The One and Only Ivan by Katherine Applegate
Winner of the 2013 Newbery Medal, The One and Only Ivan tells the story of Ivan, a mighty silverback gorilla who has spent nearly his entire life behind the glass in a shopping mall zoo. Captured as an infant, he spent his early years living with a family until he got to be too much to handle. Based on a true story, Applegate weaves a tale of hope and heartbreak. Ivan may not have any other primates to keep him company, but he bonds with Stella, an aging elephant, and Bob, a stray dog. He is content with all he’s really ever known, until Ruby arrives. A baby elephant taken from the wild, Ruby forces Ivan to look at his surroundings in a new light. Are they destined to spend the rest of their days in the run-down mall? Or can Ivan protect them from a bleak future and save them all? Applegate’s writing is like poetry, and you’ll be hard-pressed to read it without shedding a tear. If your kids enjoy this book, be sure to check out Applegate’s picture book, Ivan: The Remarkable True Story of the Shopping Mall Gorilla as well.

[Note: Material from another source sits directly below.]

DFT results

Compound; Symmetry; System; Method; Ionization potential [eV]
MgCd3STe3(11-20) slab; R3m, #160; 6.7 Å thick film; HSE06; 6.01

Mrs. Frisby and the Rats of NIMH by Robert C. O’Brien
I loved this book as a child, but had yet to share it with Eli, and so it seemed a perfect choice both for a read aloud and as a book to satisfy my reading challenge category of a book from my childhood. I was a little worried a chapter or two in that Eli would find it boring. There are few pictures and the writing is detailed. Just as I had remembered from my youth, though, the story is captivating and you can’t help but want to know more about the rats of NIMH and how the widowed Mrs. Frisby will ever survive the spring move with all of her children. You know it’s a hit when you have to turn down multiple requests to read more because it’s getting late and you’ve already read for 30 minutes.
How’s 2015 been for your reading so far? What have you loved? Please share, I always love to add more to my list!